**WHAT YOU ARE ASKED TO DO**.
Go over the material below and report every line that contains the word "doubtful".

|---|

{"formula": "TiSi", "sg": "Cmmm", "xc": "DFT (PBEsol)", "average volume per atom [Å³ per atom]": 14}
{"formula": "magnesium germanium nitride", "sg": "P3m1", "case": "+1.6% (0001) biaxial strain", "xc": "DFT (PBEsol)", "strain energy [meV atom⁻¹]": 5.614, "avg. in-plane stress (+ = tension) [GPa]": 4.691}
{"formula": "L12 CuPt3", "sg": "Pm-3m", "xc": "DFT (PBE)", "unit-cell parameter a [Å]": 3.894, "density ρ [g/cc]": 18.24, "mean NN distance [Å]": 2.754, "distance from platinum to the closest atom in its first coordination shell [Å]": 2.754, "d_max from Pt to its first coordination shell [Å]": 2.754}
{"formula": "SnSi3C4", "sg": "P3m1", "xc": "GFN1-xTB (tight binding)", "theoretical minimum direct energy gap [eV]": 2.732}
{"formula": "ordered Mg0.5Cd0.5WO4", "sg": "P2", "case": "+3.6% strain applied along the [001] axis", "xc": "DFT (PBEsol)", "effective mass of electrons [m_0]": 3.12}
{"formula": "Ni4Lu3YSb4", "sg": "P-43m", "case": "at p = 12 GPa", "xc": "DFT (PBEsol)", "remark": "without LO-TO splitting", "ω_max(Γ) [1/cm]": 260}
{"formula": "lead indium tantalate", "sg": "I4/m", "xc": "DFT (PBEsol)", "effective mass of electrons [m_0]": 0.30}
{"formula": "beta1-ZnNi", "xc": "SevenNet-l3i5 (machine-learned potential)", "average volume per atom [Å³ per atom]": 12, "expt.": "volume 12.19 Å³/atom (diffraction)"}
{"formula": "alpha-NaS", "sg": "P-62m", "xc": "DFT (PBE)", "ΔE (vs. P63/mmc phase) [meV atom⁻¹]": 2.45}
{"formula": "trigonal tellurium", "sg": "P3_221", "xc": "DFT (PBE)", "lowest optical-branch frequency at the BZ center (negative for an imaginary mode) [1/cm]": 81.67}
{"formula": "hexagonal cadmium selenide", "case": "-3% strain applied along the [0001] axis", "xc": "DFT (PBEsol)", "⟨ε⊥⟩ [%]": 0.982}
{"formula": "BiPS4", "sg": "I-4", "xc": "DFT-LDA", "compression modulus [GPa]": 37}
{"formula": "AlScIn2O6", "sg": "P-6m2", "xc": "DFT (PBEsol)", "effective mass of electrons [m_0]": 0.27}
{"formula": "α-silicon nitride", "xc": "DFT (PBEsol)", "formation enthalpy [eV per atom]": -1.2, "expt.": "formation enthalpy -1.227 eV/atom (α)"}
{"formula": "trimolybdenum silicide", "sg": "Fm-3m", "xc": "DFT (PBE)", "electronic DOS in a window of about ±0.2 eV centered on the Fermi energy [states/eV per atom]": 0.716, "mean magnitude of the group velocity on the Fermi surface [10⁵ m/s]": 4.515}
{"formula": "calcium fluoride", "sg": "Fm-3m", "case": "+1.2% (001) biaxial strain", "xc": "HSE06@PBE", "theoretical minimum direct energy gap [eV]": 9.620, "expt.": "unstrained CaF2 (Fm-3m): smallest direct gap 12.1 eV (far-UV reflectance)"}
{"formula": "BAlNP", "sg": "R3m", "xc": "DFT (PBEsol)", "density ρ [g/cc]": 3.003, "mean NN distance [Å]": 1.766, "unit-cell parameter a [Å]": 3.159, "c-axis lattice parameter [Å]": 15.89, "d_avg (B site to first-shell neighbours) [Å]": 1.590}
{"formula": "Zn2CdCoO4", "sg": "Pm", "xc": "DFT (PBE)", "average volume per atom [Å³ per atom]": 13}
{"formula": "VHfCN", "sg": "R3m", "xc": "PET-OMat-S (machine-learned potential)", "compression modulus [GPa]": 247}
{"formula": "ordered Zr0.5Hf0.5N", "sg": "P-6m2", "xc": "DFT (PBE)", "average volume per atom [Å³ per atom]": 12}
{"formula": "ordered SnS0.5Se0.5", "sg": "R-3m", "case": "-1% (11-20) biaxial strain", "xc": "PET-OMat-S (machine-learned potential)", "average volume per atom [Å³ per atom]": 26}
{"formula": "CoFe7", "sg": "Im-3m", "case": "-1% strain applied along the [110] axis", "xc": "DFT (PBE)", "electronic DOS in a window of about ±0.2 eV centered on the Fermi energy [states/eV per atom]": 0.748, "spin polarisation of the electronic states near the Fermi level [%]": 25.71, "max. atomic spin moment ms [μB]": 2.441, "strain energy [meV atom⁻¹]": 0.953, "uniaxial stress (+ tensile, − compressive) [GPa]": -2.375}
{"formula": "MoW2NbS5Te3", "sg": "Pm", "case": "-3% (001) biaxial strain", "xc": "r2SCAN+D3(BJ)", "theoretical Eg [eV]": 0.0}
{"formula": "Sr2BiNbO6", "sg": "P4/mmm", "xc": "DFT (PBE)", "average volume per atom [Å³ per atom]": 16}
{"formula": "Bi2Ba3O6", "sg": "I4/mmm", "xc": "DFT (PBEsol)", "theoretical Eg [eV]": 0.3}
{"formula": "InVSe4", "sg": "P21/c", "case": "-0.5% uniaxial strain along [010]", "xc": "DFT (PBEsol)", "average volume per atom [Å³ per atom]": 21}
{"formula": "mercury telluride", "sg": "P6_3/mmc", "xc": "DFT (PBEsol)", "remark": "doubtful: it relaxed to a cell whose proportions differ from the given one's by over 8%", "average volume per atom [Å³ per atom]": 34, "expt.": "HgTe (F-43m): volume 33.70 Å³/atom (diffraction)"}
{"formula": "zirconium tetraiodide", "sg": "P2/c", "case": "at p = 6 GPa", "xc": "DFT-LDA", "theoretical minimum direct energy gap [eV]": 1.092}
{"formula": "Al3PAsSb", "sg": "Imm2", "xc": "r2SCAN+rVV10", "average volume per atom [Å³ per atom]": 24}
{"formula": "Ga2NAs", "sg": "P3m1", "case": "+1% (10-10) biaxial strain", "xc": "DFT (PBE)", "average volume per atom [Å³ per atom]": 18}
{"formula": "InGaS2", "sg": "P-6m2", "xc": "PBEsol+D3(BJ)", "average volume per atom [Å³ per atom]": 23}
{"formula": "Sc4Bi2SeTe8", "sg": "Cm", "xc": "r2SCAN+rVV10", "remark": "doubtful: it includes the strain energy of another functional's geometry", "formation enthalpy [eV per atom]": -1.0}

|---|

**WORKED SOLUTION**.
{"formula": "mercury telluride", "sg": "P6_3/mmc", "xc": "DFT (PBEsol)", "remark": "doubtful: it relaxed to a cell whose proportions differ from the given one's by over 8%", "average volume per atom [Å³ per atom]": 34, "expt.": "HgTe (F-43m): volume 33.70 Å³/atom (diffraction)"}
{"formula": "Sc4Bi2SeTe8", "sg": "Cm", "xc": "r2SCAN+rVV10", "remark": "doubtful: it includes the strain energy of another functional's geometry", "formation enthalpy [eV per atom]": -1.0}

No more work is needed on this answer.